- About this exercise
Copy out each line of the data below in which the string "glass" appears.

- Records for this task
Computed values

Task: estimate the rev-vdW-DF2 result for Hf(OtBu)4 adsorbed on bare Cu(111) (intact molecule, surface coverage 0.67 nm^-2).
Answer: min. d(Hf–Cu), adsorbate Hf to surface Cu 2.98 angstrom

DFT results

compound, space group, method, magnetic moment [μB per atom]
orthorhombic Ga2P2HF, Pmn21, r²SCAN+rVV10, 0.00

{"compound": "Cs2HgF4", "space_group": "I4/mmm", "method": "HSE06", "magnetic moment per atom [Bohr magnetons per atom]": 0.00}
{"compound": "TaTe4", "space_group": "P4/mcc", "method": "r²SCAN", "magnetic moment per atom [Bohr magnetons per atom]": 0.00}
{"compound": "K2MnO4", "space_group": "Cmcm", "method": "r2SCAN+U", "remark": "the magnetic order is undecided", "magnetic moment per atom [Bohr magnetons per atom]": 0.14}
{"compound": "LuAgSe2", "space_group": "R3m", "method": "r²SCAN", "magnetic moment per atom [Bohr magnetons per atom]": 0.00}
{"compound": "Gd2MnCl", "space_group": "P63/mmc", "method": "GGA-PBE", "magnetic moment per atom [Bohr magnetons per atom]": 3.83}
{"compound": "LiLaSiO4", "space_group": "Cc", "method": "r²SCAN", "magnetic moment per atom [Bohr magnetons per atom]": 0.00}
{"compound": "LuYBr6", "space_group": "R-3", "method": "r2SCAN+rVV10", "magnetic moment per atom [Bohr magnetons per atom]": 0.00}
{"compound": "NbSnSb", "space_group": "Fmmm", "method": "r²SCAN", "magnetic moment per atom [Bohr magnetons per atom]": 0.00}
{"compound": "LaPt2BeSi", "space_group": "P4/nmm", "method": "GGA-PBE", "magnetic moment per atom [Bohr magnetons per atom]": 0.00}
{"compound": "Li6SmRh", "space_group": "P4mm", "method": "r²SCAN", "remark": "4f moments left out", "magnetic moment per atom [Bohr magnetons per atom]": 0.00}
{"compound": "Cs2CaBr4", "space_group": "P4/mmm", "method": "r2SCAN+rVV10", "magnetic moment per atom [Bohr magnetons per atom]": 0.00}
{"compound": "LiV2F6", "space_group": "P321", "method": "r2SCAN+U", "magnetic moment per atom [Bohr magnetons per atom]": 0.56}
{"compound": "CrV2O5", "space_group": "Cc", "method": "r2SCAN+U", "magnetic moment per atom [Bohr magnetons per atom]": 0.00}
{"compound": "NaCuTe", "space_group": "P-43m", "method": "r²SCAN", "magnetic moment per atom [Bohr magnetons per atom]": 0.00}
{"compound": "Ni3Sb2S2", "space_group": "C2/m", "method": "r2SCAN+rVV10", "magnetic moment per atom [Bohr magnetons per atom]": 0.00}
{"compound": "B2O3", "space_group": "Cc", "method": "HSE06", "magnetic moment per atom [Bohr magnetons per atom]": 0.00}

Within LDA, Rb₂CaCl₂I₂ (I4/mmm, tetragonal) (at 6 GPa) is found to have an average volume per atom of 29.2 Å³/atom. Within r2SCAN, V3NbN4 (I4/mmm) is found to have an average volume per atom of 9.2 Å³/atom. Within r2SCAN, Ti₂BN (Cmcm, orthorhombic) is found to have an average volume per atom of 10.1 Å³/atom. Within HSE06+D3(BJ), InBiS (C2/m) is found to have an average volume per atom of 27.3 Å³/atom. Within r2SCAN-L, Ga₃P₂As (P3m1, trigonal) (+1.5% biaxial strain in the (0001) plane) is found to have an average volume per atom of 21.6 Å³/atom. Ti2CuAl3 (R-3m) (+0.75% biaxial strain in the (11-20) plane) was studied in HSE06, where its average volume per atom equals 15.4 Å³/atom. Within PBEsol, YScIn₆ (P4/mmm, tetragonal) is found to have an average volume per atom of 23.3 Å³/atom. In₅Ga₂P₇ (I4̄m2, tetragonal) was studied in PET-OMAD-S (machine-learned potential), where its average volume per atom equals 23.8 Å³/atom. Within PBEsol, NaLi2BiBr6 (R3) is found to have an average volume per atom of 27.3 Å³/atom. Within LDA, ordered AlP₀.₅Sb₀.₅ (R3m, rhombohedral) (+1.2% biaxial strain in the (0001) plane) is found to have an average volume per atom of 24.4 Å³/atom. Within LDA, InAl₂NAs₂ (Cm, monoclinic) (at 12 GPa) is found to have an average volume per atom of 16.9 Å³/atom. Within HSE12, hexagonal Ni₃Sn is found to have an average volume per atom of 12.4 Å³/atom. When Ni3Sn (P63/mmc) is measured, the volume is 12.89 Å³/atom (diffraction). Mg₂HfIn (P4/mmm, tetragonal) was studied in PBEsol, where its average volume per atom equals 20.6 Å³/atom. ordered In₀.₂Ga₀.₆Al₀.₂As₀.₄Sb₀.₆ (Cm, monoclinic) (at 1.5 GPa) was studied in PET-MAD-S 1.6 (machine-learned potential), where its average volume per atom equals 26.7 Å³/atom. Within PBEsol, Rb2PtSe2 (Immm) is found to have an average volume per atom of 28.6 Å³/atom. Within HSE06, ordered K₀.₅Rb₁.₅PdH₂ (Amm2, orthorhombic) (-2.4% uniaxial strain along [010]) is found to have an average volume per atom of 23.3 Å³/atom.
Calculated properties

With HSE06, we obtain for Mn5O13Sr5 (P4/m, #83) a formation energy of -2.4 eV per atom.
Calculations on ZrSb12O20 (I23) with r2SCAN yield a formation energy of -1.5 eV per atom.
With r2SCAN, we obtain for Cr2S4Ti (C2/m, #12) a formation energy of -1.2 eV per atom.
With r2SCAN, we obtain for Cs4KHg3F12 (Im-3m) a formation energy of -2.3 eV per atom.
Calculations on Hg2CdTe2Se (Imm2) with r2SCAN yield a formation energy of -0.4 eV per atom.
Calculations on AgGaHg2Se4 (I-42m, #121) with r²SCANh yield a formation energy of -0.4 eV per atom.
With r2SCAN, we obtain for Si2BP (I-42d) a formation energy of -0.2 eV per atom.
With r²SCAN+rVV10, we obtain for AgBiTe2 (R-3m) a formation energy of -0.2 eV per atom.
With r2SCAN, we obtain for LaRuSi2 (P21/m) a formation energy of -0.9 eV per atom.
With r2SCAN, we obtain for Al4Ga2O9 (C2/m, #12) a formation energy of -2.9 eV per atom.
With r2SCAN, we obtain for F2SSr2 (P-3m1, #164) a formation energy of -3.5 eV per atom.
With HSE06+D3, we obtain for defect chalcopyrite CdGa2Te4 a formation energy of -0.4 eV per atom.
With rev-vdW-DF2, we obtain for 3R-NbSe2 a formation energy of -0.9 eV per atom.
Calculations on Hf2LuN (Cmmm, #65) with r2SCAN yield a formation energy of -1.0 eV per atom.
With r2SCAN, we obtain for InSc (P4/mmm, #123) a formation energy of -0.6 eV per atom.
Calculations on SSb2Se2 (Pnma, #62) with r²SCAN+rVV10 yield a formation energy of -0.3 eV per atom.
With PBEsol, we obtain for Ti6Fe2Co3Ir (I4mm) ((110) biaxial strain, ε = -3%) an a-axis length of 4.200 Å, a length of lattice vector c of 17.30 Å, a ρ of 8.372 g cm⁻³, an average nearest-neighbor distance ⟨dNN⟩ of 2.532 Å, a minimum first-shell distance around Ir of 2.579 Å and a maximum first-shell bond length around iridium of 2.593 Å.
Calculations on Zr4PtIn2Ga (P4/mmm) with PET-MAD-S 1.6 (machine-learned potential) yield a configurational energy (I4/mmm ordering taken as zero) of -17.68 meV atom⁻¹.
Calculations on WAu2 (P6/mmm) with r2SCAN yield a density of states N(E) averaged over approximately EF ± 0.2 eV of 1.003 states/eV per atom, a Fermi velocity averaged over the Fermi surface of 2.834 10⁵ m/s, a VRH shear modulus G of 61.49 GPa, a modulus of elasticity (Hill average) of 169.2 GPa, an elastic constant C11 of 321.2 GPa and an elastic constant C12 of 207.1 GPa.
With sX-LDA, we obtain for CaTaNO2 (I4/mcm) an average volume per atom of 11.6 Å³/atom.
Calculations on C7H3F2N (P2_1/m) (pressure: 3 GPa) with rVV10 (remark: doubtful) yield an electron band mass of 1.99 m0.
With MACE-MPA-0 (machine-learned potential), we obtain for Pt3Rh3Al2 (Pmmm) an average volume per atom of 14.6 Å³/atom.
With r2SCAN, we obtain for Gd2C (R-3m) (uniaxial strain ε = -2% along [0001]) an average volume per atom of 23.2 Å³/atom.
With PBEsol, we obtain for Nb3CoNi2Si3 (P3m1) (-0.5% biaxial strain in the (0001) plane) a strain energy Es of 0.739 meV atom⁻¹ and a direction-averaged in-plane stress σip (positive for tension) of -1.368 GPa.
With PBEsol, we obtain for AgTlSiSe4 (I-4) an elastic constant C13 of 24.53 GPa, an elastic constant C33 of 43.92 GPa, an elastic constant C44 of 20.94 GPa, a ν_VRH of 0.277, a longitudinal sound speed in the polycrystalline material of 3.030 km/s and a transverse elastic wave velocity in the polycrystal of 1.683 km/s.
Calculations on PbAg2IrF8 (P2/m) with HSE06 yield a maximum atom-resolved spin moment of 0.805 μB.
Calculations on Ti4AuTl3 (P4/mmm) with PBEsol yield a density of states N(E) averaged over approximately EF ± 0.2 eV of 0.893 states/eV per atom, a VRH shear modulus G of 51.08 GPa, a modulus of elasticity (Hill average) of 133.2 GPa, an elastic constant C11 of 172.0 GPa, an elastic constant C12 of 69.09 GPa and an elastic constant C13 of 96.30 GPa.
With HSE06, we obtain for Li2SnGeS4 (Cm) ((100) biaxial strain, ε = -0.5%) an average volume per atom of 21.4 Å³/atom.
With HSE06, we obtain for NaLi2CrO4 (I-42m) a maximum atom-resolved spin moment of 0.983 μB.
Calculations on Ba3SrTa2O9 (P6_3/m) with B3PW91 yield a calculated Eg (direct) of 6.109 eV.
Calculations on SrTiIrGa (F-43m) with LDA yield a calculated Eg (direct) of 0.740 eV.
With TM, we obtain for MoN (P6_3/mmc) (uniaxial strain ε = +2.4% along [1-100]) a density of states N(E) averaged over approximately EF ± 0.2 eV of 0.385 states/eV per atom.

Ba₃CaSe₄ (Cmmm, No. 65), on the lattice of Ba3CaTe4 by HSE06 hybrid DFT => computed band gap Eg 3.00 eV
In₃PAsN (Imm2, No. 44) by r2SCAN50 => computed band gap Eg 2.06 eV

DFT results

* C monomer on bare MgO(100): DFT-PBEsol (remark: the same calculation in r2SCAN+rVV10 missed its lab check on barriers; assumes that the spin changes freely along the path) minimum activation energy for surface diffusion by hopping 1.159 eV
* GaN with 2.08% cation-site B doping in the layered-hexagonal (h-BN-type) phase, layers held planar, stress-free, one quasi-random Ga47BN48 cell: DFT-PBEsol (remark: not checked against measurements) total energy difference with respect to the wurtzite phase 460.6 meV per formula unit
* amorphous SiO₂ with 4.1 OH/nm², reaction O-SiH(NMe2)2* + H2O → O-SiH(NMe2)(OH)* + HNMe2 (co-reactant's ligand exchange; following O-H* + SiH(NMe2)3 → O-SiH(NMe2)2* + HNMe2; the grafted Si is bonded to one O of the surface), 1.45 nm² cell: rev-vdW-DF2//r2SCAN+rVV10 (remark: r2SCAN+rVV10 missed its lab check on barriers; a higher saddle may lie on the way; one patch of a glass that a learned potential made) surface reaction barrier from the adsorbed reactant, E_act 0.46 eV, ETS relative to separated reactants -0.03 eV, overall activation energy, largest rise from any state to a later one, with desorption included 0.46 eV
* Si dangling bond back-bonded to three O atoms near the interface of SiO₂ on Si₀.₅Ge₀.₅(001) strained to Si, 3.6 Å into the amorphous SiO2 from interface 2, total charge 0, reaction: Si• + H2O → Si-OH + H: DFT (r2SCAN) (remark: one path at one site in one model; an end point may not be fully relaxed; the path dips below its start; not checked against measurements) Ea,fwd 0.45 eV, reaction energy (negative = exothermic) -0.33 eV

[r²SCAN] monoclinic HfO2 [P21/c], interstitial Hf, charge +4: Q_Hf (Bader, single atom at r = 0.0 Å from the defect centre) = 2.42 e, O Bader charge averaged over 3 atoms located 2.0 Å from the center of the defect = -1.30 e, O Bader charge averaged over 2 atoms located 2.1 Å from the center of the defect = -1.32 e, Q_O (Bader, single atom at r = 2.3 Å from the defect centre) = -1.36 e, Q_O (Bader, single atom at r = 2.4 Å from the defect centre) = -1.36 e, Q_Hf (Bader, single atom at r = 2.7 Å from the defect centre) = 2.54 e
DFT results

- ordered Si<sub>0.125</sub>Ge<sub>0.875</sub> in Amm2, No. 38, neutral Si<sub>Ge</sub> (site 2 of 5), 32-atom cell, Si-rich: LDA (remark: doubtful: it includes the strain energy of another functional's geometry) formation energy 0.13 eV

Within r2SCAN with HSE06 band edges, a largely disordered AlNi gate electrode on HfO2, interfacial oxygen 4.5 nm⁻² (remark: a learned potential made the glass; doubtful) is found to have a φBp of 3.997 eV.
1L SnO on an Al(111) electrode was studied in r2SCAN+rVV10 with HSE06 band edges (remark: this method failed a lab check: a barrier's change between two contacts, against spectra), where its φBn equals 1.589 eV and its φBp equals 2.399 eV.
a film of Fddd TiGe2(111) on P-31m Ta2N(10-10) was studied in r2SCAN+rVV10, where its work of separation per unit area equals 3.18 J/m², its minimum interfacial distance equals 2.16 Å and its work function difference (TiGe2 minus Ta2N) equals 0.23 eV.
the interface between Co(0001) and Si-terminated La2SiO5(010) (X1 oxyorthosilicate type) was studied in r2SCAN+rVV10, where its interface distance d_int equals 1.94 Å.
Within r2SCAN+rVV10, a film of Pa-3 PdAs2(100) on Cmcm ZrSi2(010) is found to have a work of separation per unit area of 2.70 J/m² and a minimum interfacial distance of 2.64 Å.
Ti0.8Mg0.2O1.54N0.17/4H-SiC was studied in dielectric-dependent PBE0 (remark: a learned potential made the glass), where its calculated insulator band gap equals 4.105 eV.
the Sc5Pb3–Ge(001) interface was studied in r2SCAN with HSE06 band edges (remark: this method failed its lab check), where its φBn equals 0.23 eV and its φBp equals 0.43 eV.
a film of P42/mnm MoO2(100) on Fm-3m Fe3Si(110) was studied in r2SCAN+rVV10, where its work of separation per unit area equals 1.79 J/m², its minimum interfacial distance equals 1.65 Å and its work function difference (MoO2 minus Fe3Si) equals 1.52 eV.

{"compound": "splitting of a free MoO2HCl molecule into neutral Mo(O)HCl and O fragments", "method": "CCSD(T)//ωB97X-D3(BJ)", "remark": "not checked against measurements; some of this molecule's thresholds have a large triples correction", "BDE(0 K) [eV]": 6.40}
{"compound": "gas-phase dissociation In(C5Me5)Me → InMe + C5Me5", "method": "r2SCAN-D4//ωB97X-D3(BJ)", "remark": "not checked against measurements", "BDE(0 K) [eV]": 1.00}
{"compound": "splitting of a free IrOF4 molecule into neutral IrOF3 and F fragments", "method": "B2GP-PLYP-D3(BJ)//ωB97X-D3(BJ)", "remark": "not checked against measurements", "BDE(0 K) [eV]": 2.43}
{"compound": "the gas-phase dissociation WO2(OEt)2 → WO2(OEt) + OEt", "method": "B2GP-PLYP-D3(BJ)//ωB97X-D3(BJ)", "remark": "not checked against measurements; a structure keeps a stray imaginary mode", "BDE(0 K) [eV]": 4.76}
{"compound": "the gas-phase dissociation TiH3(SH) → TiH2(SH) + H", "method": "r2SCAN-D4//ωB97X-D3(BJ)", "remark": "not checked against measurements", "BDE(0 K) [eV]": 2.43}
{"compound": "the gas-phase dissociation iBu → CH3CH(CH)CH3 + H", "system": "parent molecule: isobutyl radical", "method": "ωB97M-V//ωB97X-D3(BJ)", "remark": "not checked against measurements", "BDE(0 K) [eV]": 4.61}
{"compound": "the gas-phase dissociation Co(CO)2(NO)(PH3) → Co(CO)2(PH3) + NO", "method": "r2SCAN-D4//ωB97X-D3(BJ)", "remark": "not checked against measurements", "BDE(0 K) [eV]": 2.74}
{"compound": "reaction Rh(CO)2(g) → Rh(CO)(g) + CO(g)", "method": "ωB97M-V//ωB97X-D3(BJ)", "remark": "not checked against measurements", "BDE(0 K) [eV]": 1.24}
{"compound": "gas-phase dissociation GaMe2(iBu) → GaMe(iBu) + CH3", "method": "PBE0-D3(BJ)//ωB97X-D3(BJ)", "remark": "not checked against measurements", "BDE(0 K) [eV]": 3.11}
{"compound": "the gas-phase dissociation SiOBr → SiO + Br", "method": "ωB97M-V//ωB97X-D3(BJ)", "remark": "not checked against measurements", "BDE(0 K) [eV]": 1.04}
{"compound": "gas-phase dissociation Mo(NtBu)2(NH2)2 → Mo(NtBu)2(NH2) + NH2", "method": "PBE0-D3(BJ)//ωB97X-D3(BJ)", "remark": "not checked against measurements", "BDE(0 K) [eV]": 3.56}
{"compound": "gas-phase dissociation HfCpMe3 → HfCpMe2 + CH3", "method": "ωB97M-V//ωB97X-D3(BJ)", "remark": "not checked against measurements", "BDE(0 K) [eV]": 3.42}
Calculated properties

With GGA-PBEsol, we obtain for AlCd2AuSe4 (I-42m) a theoretical Eg (direct) of 0.152 eV.
Calculations on CrCu5 (Cmmm) with PET-OMat-S (machine-learned potential) yield a ΔHf of 0.2 eV/atom.
As measured, unstrained BaSiO3 (P212121) has a static permittivity of 11.1 (polycrystal, 92.4% dense, Hakki-Coleman resonator). Calculations on 9R-barium metasilicate (under uniaxial strain of -1.5% in the [1-100] direction) with r²SCAN+D4 yield an ε(0) of 19.
With vdW-DF2, we obtain for CdHOBr (P63mc) (+3% (0001) biaxial strain) a volume of 19 Å³ per atom.
With GGA-PBEsol, we obtain for lithium tetrabromozincate (Li2ZnBr4) (P-42m) an ε(0) of 5.
With r²SCAN+rVV10, we obtain for rock-salt PbSe (Fm-3m) (+4.5% shear strain between [110] and [001]) a lowest zone-centre optic mode frequency (negative when imaginary) of 28.47 1/cm.
Calculations on AuNi2Si (P4/mmm) (at the lattice parameters of Ni2AuGa) with OFR2 (remark: doubtful) yield a magnetic moment per atom of 0.0 μB per atom.
Calculations on Ba2HfS2Se2 (I4/mmm) with WC yield a theoretical Eg (direct) of 0.673 eV.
Computed values

With HSE06, we obtain for Lu4N2S2Se [C2/m] a mean distance from the Lu site to its first shell of neighbours of 2.208 Å.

Calculated properties

Crystal & Symmetry & Method & Result \\
\hline
RbSrSb & Pnma & HSE & calculated lowest direct bandgap 2.01 eV; calculated band gap with SOC 1.92 eV; calculated E$_{g}$^dir (with SOC) 1.92 eV \\
CaO$_{4}$Ti$_{2}$ & Pnma & HSE & calculated lowest direct bandgap 2.30 eV \\
BaMo$_{6}$O$_{10}$ & Pnma & HSE & calculated lowest direct bandgap 0.81 eV \\
O$_{12}$P$_{3}$U$_{2}$ & Cc & HSE & calculated lowest direct bandgap 1.79 eV \\
C$_{12}$H$_{16}$NiS$_{8}$ & P1 & HSE & calculated lowest direct bandgap 0.34 eV; calculated band gap with SOC 0.34 eV; calculated E$_{g}$^dir (with SOC) 0.34 eV \\
Na2Pd(NO3)4 & P21/c & HSE & calculated lowest direct bandgap 3.93 eV; calculated band gap with SOC 3.91 eV \\
YCuTeS & R-3m & HSE & calculated lowest direct bandgap 2.18 eV; calculated band gap with SOC 1.72 eV; calculated E$_{g}$^dir (with SOC) 1.97 eV \\
BiCu$_{3}$Se$_{3}$ & R-3 & HSE & calculated lowest direct bandgap 1.37 eV; calculated band gap with SOC 0.64 eV; calculated E$_{g}$^dir (with SOC) 0.69 eV \\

- Final answer
* amorphous SiO₂ with 4.1 OH/nm², reaction O-SiH(NMe2)2* + H2O → O-SiH(NMe2)(OH)* + HNMe2 (co-reactant's ligand exchange; following O-H* + SiH(NMe2)3 → O-SiH(NMe2)2* + HNMe2; the grafted Si is bonded to one O of the surface), 1.45 nm² cell: rev-vdW-DF2//r2SCAN+rVV10 (remark: r2SCAN+rVV10 missed its lab check on barriers; a higher saddle may lie on the way; one patch of a glass that a learned potential made) surface reaction barrier from the adsorbed reactant, E_act 0.46 eV, ETS relative to separated reactants -0.03 eV, overall activation energy, largest rise from any state to a later one, with desorption included 0.46 eV
Within r2SCAN with HSE06 band edges, a largely disordered AlNi gate electrode on HfO2, interfacial oxygen 4.5 nm⁻² (remark: a learned potential made the glass; doubtful) is found to have a φBp of 3.997 eV.
Ti0.8Mg0.2O1.54N0.17/4H-SiC was studied in dielectric-dependent PBE0 (remark: a learned potential made the glass), where its calculated insulator band gap equals 4.105 eV.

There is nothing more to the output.